» EXERCISE BRIEF
According to the blog post on finishing the first draft of Khatima, how many words long is that draft?

» PAGE EXTRACT
DONE.

May 13th, 2009

Wrapped the first draft of Khatima today. It stands at 79,000 words, making it a rather short novel, but still long enough to be called a novel by most publishers’ standards. I read somewhere that publishers were wanting shorter books these days, what with the systemic failure of Earth’s economy. Price of paper is going up and all that.

And, of course, a story should always be exactly as long as it is. When you run out of story, stop writing. This story had about 79k in it, and that’s where I stopped. So I’m not worried about the shorter length. (Papillon ended at 112k.)

Wow. My brain is fried.

Certain books went into the writing of this Khatima, and I’d like to note them.

Books that directly or indirectly inspired Khatima were:

  • Rice, by Su Tong. Some guy, Five Dragons, rises to the top of an occupation-era Chinese city by virtue of his utter ruthlessness and unscrupulousness. This gave me the idea of an unsympathetic protagonist, someone unconstrained by morals - a sort of Nietzchean superman. (After having this idea, I referred, mentally, I suppose, to Crime and Punishment, the original text that critiques the superman concept.)

» SUPPLIED MATERIAL
Simulation summary

Crystal; Symmetry; Functional; Result
C9H7I2Mo; P-1; r2SCAN+rVV10; "elastic stiffness C44 10.0 GPa; elastic stiffness C55 8.6 GPa; elastic stiffness C66 6.3 GPa; elastic stiffness C14 3.2 GPa; elastic stiffness C15 -2.3 GPa; elastic stiffness C16 -2.7 GPa"
Co₂Ni₈Zn; C2/m, no. 12; r2SCAN; "elastic stiffness C44 147 GPa; elastic stiffness C55 69.8 GPa; elastic stiffness C66 137 GPa; elastic stiffness C15 -26.8 GPa; elastic stiffness C25 -10.8 GPa; elastic stiffness C35 30.7 GPa"
Bi₂ZnCrO₆; P1, no. 1; r2SCAN+U; "elastic stiffness C24 -14.0 GPa; elastic stiffness C25 -0.7 GPa; elastic stiffness C26 -22.2 GPa; elastic stiffness C34 -31.6 GPa; elastic stiffness C35 -7.2 GPa; elastic stiffness C36 -2.7 GPa"
MnSO₃ (manganese sulfite); P2₁/c, no. 14; r2SCAN+U; "elastic stiffness C11 109 GPa; elastic stiffness C12 33.5 GPa; elastic stiffness C13 31.8 GPa; elastic stiffness C22 57.2 GPa; elastic stiffness C23 18.2 GPa; elastic stiffness C33 54.2 GPa"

Calculated properties

Compound & Method & Valence band step from SnSe$_2$ to TeO$_2$ [eV] & Conduction band step from SnSe$_2$ to TeO$_2$ [eV] \\
\hline
P4$_1$2$_1$2 TeO$_2$ (110)/P$\bar{3}$m1 SnSe$_2$ (0001) stack & r2SCAN+rVV10 with HSE06 band edges & 0.171 & 3.03 \\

» YOUR RESPONSE
79,000 words